The draw at the Kennedy Center will create 12 groups of four. It comes before the UEFA playoffs and the inter-confederation playoffs, so several placeholders will sit in the pots as “winners of X playoff.” That is normal when schedules compress.

Seeding will follow FIFA’s ranking protocols, which usually weight recent competitive matches more heavily. The expanded format means more third-place lifelines, and that changes group-stage incentives a little. The math encourages strong starts and goal-difference management rather than pure risk aversion. We saw FIFA confirm the 12×4 format in March 2023, together with the round-of-32 addition.

Inter-confederation playoffs: the last two tickets

Six nations will go to a short tournament in March 2026 to decide the final two places. Two teams will be seeded straight into the decisive games based on the FIFA Ranking; the other four play semifinals to reach them. Bolivia are already in from South America. New Caledonia carry Oceania’s flag. Two CONCACAF teams join, plus one each from Africa and Asia. Reuters also reported the playoffs will be staged in Monterrey and Guadalajara as a tournament test event.

Key dates already locked

Stage Dates Where
Final draw Dec 5, 2025 Washington, D.C. (Kennedy Center)
Group stage June 11–27, 2026 Opening match in Mexico City. All hosts play their group games at home.
Round of 32 June 28–July 3, 2026 Across all three countries.
Round of 16 July 4–7, 2026 Across all three countries.
Final July 19, 2026 MetLife Stadium, New York New Jersey.

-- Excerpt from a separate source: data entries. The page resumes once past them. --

[DFT-PBEsol] tetragonal Ge1 La2 Ru2 Si1 (space group P4mm), at 8 GPa: density of states within about 0.2 eV of the Fermi level = 0.756 states/eV per atom
[r2SCAN+D4] orthorhombic Al4 As4 Ga1 Sb1 (space group Imm2), at 6 GPa: calculated smallest direct gap = 0.993 eV
[DFT-r2SCAN] rhombohedral Mg1 S8 Si2 Zn3 (space group R-3m) (remark: doubtful): mean electronic relative permittivity = 6.768, long-wavelength refractive index (mean over directions) = 2.602
[DFT-r2SCAN] rhombohedral Al4C3 (space group R-3m), +1% uniaxial strain along [11-20]: lattice constant c = 24.90 Å, density = 2.971 g/cm³, mean distance to the nearest neighbour = 1.961 Å, shortest distance from Al to its first shell of neighbours = 1.914 Å, longest distance from Al to its first shell of neighbours = 2.181 Å, mean transverse strain = -0.210 %; vs measured: unstrained Al4C3 (R-3m): a = 3.33, c = 24.89 Å (X-ray diffraction); unstrained Al4C3 (hexagonal, R-3m): density 2.95 g/cm³ (298 K)
[HISS] NaAgCdSiTe4 (space group I-4): calculated band gap = 2.39 eV
[DFT-r2SCAN] rhombohedral Br6 Cs1 W1 (space group R-3m), +4.5% biaxial strain in the (0001) plane: strain normal to the (0001) plane = -1.356 %
[DFT-PBEsol] MoNi3 (space group Pmmm), on the lattice of MoPt3 (remark: without LO-TO splitting): highest zone-center phonon = 151 cm⁻¹
[DFT-PBEsol] triclinic Mn1 S4 V2 (space group P-1) (remark: not the ground state; doubtful): largest spin moment on one atom = 2.775 μB
[r2SCAN+D3(BJ)] K3ZnF6 (space group P-1): formation energy = -2.62 eV per atom
[PET-MAD-S 1.6 (machine-learned potential)] CsAuH2 (space group R-3m) (remark: doubtful: it relaxed to a cell whose proportions differ from the given one's by over 8%): elastic constant C44 = 8.78 GPa, Poisson's ratio (Hill average) = 0.210, longitudinal speed of sound in a polycrystal = 2.062 km/s, transverse speed of sound in a polycrystal = 1.249 km/s, elastic Debye temperature = 136.4 K
[DFT-r2SCAN] cubic Ge1 Ir1 V1 (space group F-43m): formation energy = -0.58 eV per atom
[SevenNet-l3i5 (machine-learned potential)] monoclinic Nb8 Ta3 W1 (space group C2/m): volume = 18.2 Å³ per atom
[DFT-r2SCAN] wurtzite SiGe (space group P63mc): energy relative to the zinc blende structure = 13.88 meV/atom
[DFT-PBEsol] trigonal Ag2 Cu1 Pt3 (space group P-3m1), -2% uniaxial strain along [11-20] (remark: without LO-TO splitting): highest zone-center phonon = 242 cm⁻¹
[DFT-PBEsol] orthorhombic Hg3 Pb1 S2 Te2 (space group Amm2): calculated smallest direct gap = 0.589 eV
[PBEsol+DMFT] tetragonal Cu1 Pd5 Ti2 (space group I4/mmm), -3.6% biaxial strain in the (001) plane: largest lasting moment of a d shell in the paramagnet = 0.489 μB, largest instantaneous moment of a d shell = 1.654 μB, mass enhancement of the quasiparticles = 1.365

What this means if you follow a European or African team

I keep hearing the same question from readers in London, Accra, and Marseille. Does the 48-team format make qualifying easier. In theory it opens more doors. In practice the pressure moves later. In UEFA, the extra three slots ease bottlenecks, but the four-path playoff will still produce one or two bruising eliminations. In Africa, nine automatic places bring overdue representation, yet the groups have been tight and small margins still decide everything. Morocco and Tunisia getting over the line early is exactly the advantage bigger programs try to build.

One-screen tracker: everyone in, at a glance

Confederation Teams qualified today
Hosts USA, Canada, Mexico
AFC Australia, Iran, Japan, Jordan, South Korea, Uzbekistan
OFC New Zealand
CONMEBOL Argentina, Brazil, Colombia, Ecuador, Paraguay, Uruguay
CAF Morocco, Tunisia
UEFA None yet

Quick explainer: why the format change matters

We know from past tournaments that third-place pathways change incentives. With 12 groups and eight third-place tickets, a strong four-point haul can be enough to reach the knockouts. That means some coaches will prioritize clean sheets and set-pieces over early fireworks in matchday one. FIFA’s switch to a 104-match, 39-day event is designed to keep jeopardy in the group stage and avoid the dead-rubber problems that would have come with the earlier three-team idea.

A note on venues, travel, and the first whistle

FIFA locked in the key stadium facts a while ago. Mexico’s Estadio Azteca hosts the opener on June 11. The final is in East Rutherford on July 19. Canada and the United States will also get flagship opening fixtures on June 12. It sounds ceremonial, but it also helps fans plan travel because each host plays all three group matches at home. That is kinder on supporters and squads alike across a very large map.

We have them now. A draw on December 5. A format everyone can understand. A list of teams that is already interesting, with South America set, Asia mostly done, Africa breaking its logjam, and Europe still simmering. The next two windows will finish the picture. Then the names go into the bowls in Washington and the route to New Jersey gets very real.